Is there a way of squaring this circle? If by getting richer, we mean that our economies must grow as conventionally measured–by perpetually increasing GDP–then the answer is almost certainly not. Few believe that technology can advance quickly enough to allow the world’s rising population to consume at current levels, let alone at higher ones, while simultaneously reducing emissions, which we have to do.

When we talk about growth, we are really talking about GDP. Since the 1930s that is how we have measured the output of our national economies. GDP came into being in the manufacturing age, and more than anything it is a measure of physical production. It is poor at counting more ethereal things like services, from insurance and train journeys to music streaming and restaurant food, where value is more related to quality than quantity. This is quite a flaw in advanced economies like the U.S.’s, in which services make up roughly 80% of economic activity. Turning the planet’s resources–whether renewable or not–into things we can consume is pretty much our definition of progress.
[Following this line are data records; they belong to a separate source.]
Relaxed structures from a DFT study of interstitial H in amorphous In-Ga-Zn oxide (In:Ga:Zn = 1:1:2)

They can include metastable forms and reference structures, such as a clean host or a free molecule. Learned potentials proposed many of the starting structures, and made any amorphous part.

A periodic cell (Ga18HIn18O90Zn36, charge -1), relaxed in HSE06:
163
Lattice="12.9094 0 0 0 12.9094 0 0 0 12.9094" pbc="T T T"
Ga 9.485 0.153 0.073
O 7.456 8.93 0.111
Ga 7.583 2.764 0.209
O 6.089 6.075 0.181
O 6.447 1.352 0.328
Ga 9.233 8.41 0.257
O 4.258 3.624 0.352
O 2.783 10.438 0.387
O 0.373 4.849 0.516
O 2.61 7.249 0.532
Zn 3.923 11.937 0.456
In 11.111 5.614 0.59
O 9.268 6.651 0.711
Ga 3.569 8.827 0.691
O 0.772 0.197 0.828
O 5.834 11.634 0.765
Ga 12.049 8.908 0.981
O 3.579 0.815 1.194
Zn 7.616 5.909 1.264
Zn 12.317 11.862 1.284
Zn 6.32 9.832 1.414
O 10.302 9.192 1.538
O 10.916 3.753 1.59
In 0.946 6.684 1.616
O 9.086 12.226 1.619
O 7.664 3.875 1.714
Zn 5.271 1.458 1.949
Ga 1.936 0.856 2.038
O 0.52 8.662 2.132
O 4.771 8.826 2.055
Zn 7.212 12.287 2.07
In 3.229 4.034 2.165
O 1.607 2.65 2.28
In 12.866 3.926 2.447
O 11.974 6.194 2.536
Zn 9.428 3.947 2.71
O 1.731 5.29 2.979
O 4.506 5.44 3.015
O 7.397 10.446 2.952
In 9.514 10.486 2.989
O 11.871 10.998 2.998
Zn 6.15 4.425 3.053
O 6.989 6.399 3.064
O 6.606 0.79 3.18
O 4.601 2.793 3.176
In 5.044 7.336 3.473
O 2.064 12.834 3.599
O 12.042 1.091 3.806
Zn 0.092 9.428 3.821
Zn 8.482 7.137 3.9
O 9.151 2.6 4.223
O 9.461 5.438 4.173
Ga 11.554 12.282 4.291
Ga 7.526 1.721 4.399
O 12.187 4.12 4.431
O 9.406 8.708 4.357
O 9.795 11.915 4.497
In 11.598 6.159 4.581
Zn 6.45 10.19 4.621
Zn 0.933 0.903 4.728
Zn 2.961 11.464 4.654
O 6.621 3.394 4.771
Zn 2.606 5.552 4.764
O 1.566 10.08 4.865
O 4.921 11.422 4.871
In 11.132 2.511 4.968
Ga 4.693 2.917 5.042
O 5.971 8.376 4.996
O 3.429 7.278 5.095
Zn 8.325 4.251 5.245
O 12.735 7.931 5.207
O 3.422 4.02 5.574
Zn 1.82 8.248 5.71
O 7.356 0.544 5.801
Ga 5.583 12.852 5.78
H 1.21 5.322 5.927
O 12.481 12.268 5.876
O 4.696 1.474 6.126
Ga 8.994 8.986 6.132
Zn 8.793 12.182 6.084
O 1.118 1.975 6.19
O 7.809 10.432 6.18
Zn 1.636 3.773 6.463
Zn 0.87 10.938 6.493
O 11.003 6.273 6.612
In 4.796 8.024 6.648
O 2.599 11.983 6.696
O 8.239 7.441 6.835
O 10.81 2.124 6.913
O 8.832 4.262 7.074
O 3.062 9.262 7.059
O 10.482 9.293 7.185
Zn 11.553 0.349 7.32
Ga 9.344 6.04 7.293
In 12.043 7.927 7.417
Zn 1.837 0.749 7.459
Ga 3.91 10.94 7.57
O 5.413 12.191 7.563
O 9.773 12.54 7.703
O 1.082 7.347 7.789
O 5.743 6.621 7.907
Zn 6.878 10.809 7.904
O 5.387 9.619 7.983
Ga 9.856 3.114 8.099
O 0.321 10.182 8.2
Zn 5.112 1.085 8.35
O 3.212 5.056 8.394
O 1.18 3.621 8.481
Zn 10.23 10.652 8.451
O 0.1 0.612 8.561
Zn 1.345 5.628 8.711
Zn 7.399 7.282 8.735
In 1.916 8.972 8.86
O 3.108 0.957 8.954
O 5.171 2.885 9.055
Ga 4.49 6.075 9.072
O 9.004 6.137 9.109
O 8.336 10.815 9.128
Zn 12.827 2.453 9.24
O 11.068 3.994 9.18
In 3.134 3.193 9.355
O 3.316 10.856 9.414
Zn 12.89 11.745 9.404
O 11.702 7.105 9.491
O 3.627 7.75 9.479
In 8.768 0.013 9.556
O 9.159 2.161 9.571
O 6.761 0.717 9.843
Ga 10.609 5.714 9.899
O 11.035 11.565 9.918
Zn 6.758 2.637 10.078
In 4.916 9.386 10.074
Ga 2.921 12.53 10.235
O 6.828 8.248 10.288
O 1.247 5.828 10.742
O 4.459 5.552 10.868
O 1.412 8.731 10.904
O 6.053 10.873 10.872
O 1.225 12.139 10.933
Zn 12.836 7.404 11.015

But there lies a glimmer of hope. If we recalibrate how we measure growth, we may be able to get richer without ruining our planet in the process. If digital services and renewable energy can be delivered without putting extra strain on the planet, then we could continue to grow each year without provoking planetary crisis. Imagine if other things that are currently excluded, but which many of us value, entered our calculations of economic progress: leisure time, unpaid volunteer work, clean air, low crime, longer and healthier lives.

If our definition of what constitutes growth is broadened, one can begin to imagine a less destructive form of economic expansion. What we measure is, to some extent, what we get.